So by  now, everyone’s heard the news, watched the news, and heard it and watched it over and over again. A veteran umpire for major league baseball unarguably made the worst call ever in his entire umpiring career. When Joyce called the 27th batter safe with two outs in the 9th inning, in the verge of throwing a perfect game, pitcher Armando Galaragga was denied the 21st perfect game of the entire major league history. Everyone’s heart sank when the batter was called safe. They all felt bad for the pitcher. But we all have to feel pretty bad for the umpire as well. Will he ever be forgiven for making such a bad call at such a critical moment in baseball history? Will this call go down as the worst call ever in any sporting event history?

After seeing the replay after the game, Jim Joyce personally apologized to the pitcher for making a mistake and his apology was accepted. The next day, even the fans appreciated Jim’s professionalism of apologizing by applauding him instead of booing him. Jim Joyce was forgiven for his mistake.

So, what does this topic has anything to do with this personal finance? How does this help you with increasing your net worth? Well, when I heard this story, it reminded me of one big financial mistake I made a few years back. You see, after working at my very first job after graduating with an engineering degree, I didn’t know what to do with all the money I was saving. In fact, I saved over $20,000 during my first year of work while making $43,000 gross that year. I’ve never seen my bank account rise so high before. So, I became a little more careless with my money and started investing in high-risk high-reward penny stocks. Penny stocks are stocks that are not regulated by anyone and the price can be manipulated by market movers very easily. One morning I saw my $5,000 portfolio skyrocket to $27,000! It was a 5-bagger indeed and I probably peed in my pants about 3-4 times that day.

What does a young man do when he sees that kind of wealth in such a short amount of time? What would any reasonably smart person do in that situation? For me, all the signs were pointing at sell and take the profits. No one sees a 5-bagger in one day! It was truly a once in a lifetime moment. While all of the signs were pointing to sell, I could not. I went home during lunch that day to think about my options, but after staring at my portfolio for 15 minutes, I decided to hold on to it, hoping it would go up more.

That was my first mistake.

That day, the peak price occurred during lunch time when I was contemplating to sell. From that moment on, I saw the stock price go down steadily. I 5-bagger had become only a 2-bagger. I could’ve still sold that moment and make a decent profit. But instead, I decided to buy more shares. Yeah, I bought more shares and as the price continued to fall, I bought even more. I didn’t know what I was thinking and I definitely had no idea what I was doing. I was a victim of stupidity.
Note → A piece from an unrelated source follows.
ML-r²SCAN+rVV10 with HSE06 band edges predicts that monoclinic Cu2GeSe3(010) contacted by hexagonal TaB2(10-11) (remark: this method failed a lab check) has an electron barrier of -0.08 eV. ML-r²SCAN+rVV10 with HSE06 band edges predicts that P63/mmc Ti2AlN(0001) on Fm-3m Rb2Se(111) (remark: this method failed a lab check) has an electron barrier of 0.51 eV. ML-r²SCAN+rVV10 with HSE06 band edges predicts that α-ThSiO4(110) contacted by rhombohedral PtTe(0001) (remark: this method failed a lab check) has an electron barrier of 3.17 eV. ML-r²SCAN+rVV10 with HSE06 band edges gives fluorite ThO2(111) contacted by cubic YSb(100), coincidence cell 2 (remark: this method failed a lab check) an electron barrier of 2.07 eV. ML-r²SCAN+rVV10 with HSE06 band edges predicts that ScAlP2(010) (Pmc21) [wurtzite (10-10)] contacted by fcc Pd(100) (remark: this method failed a lab check) has an electron barrier of 1.05 eV. ML-r²SCAN+rVV10 with HSE06 band edges predicts that tetragonal AgLaOS(102) contacted by cubic Ca(110) (remark: this method failed a lab check) has an electron barrier of 0.05 eV. ML-r²SCAN+rVV10 with HSE06 band edges gives hexagonal AlN(0001)A contacted by tetragonal ZrSiS(001) (remark: this method failed a lab check) an electron barrier of 2.04 eV. ML-r²SCAN+rVV10 with HSE06 band edges predicts that monoclinic Y2GeO5(20-1) contacted by cubic ScPt(110) (remark: this method failed a lab check) has an electron barrier of 1.31 eV.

That year, I ended up losing over $25,000 investing in stocks, penny stocks that is. I vowed never to go back to penny stocks after that year. That was over 7 years ago and I’ve learned to forgive myself from those mistakes. As long as I don’t make the same mistake again, I think I’ll be OK. Just as Jim Joyce needs to move on from his mistake, I learned to move on from my mistake as well. I know the analogy here is a little far-fetched, but I was reminded of my mistakes.  Hopefully, you’ll be able to learn from the mistakes I’ve made.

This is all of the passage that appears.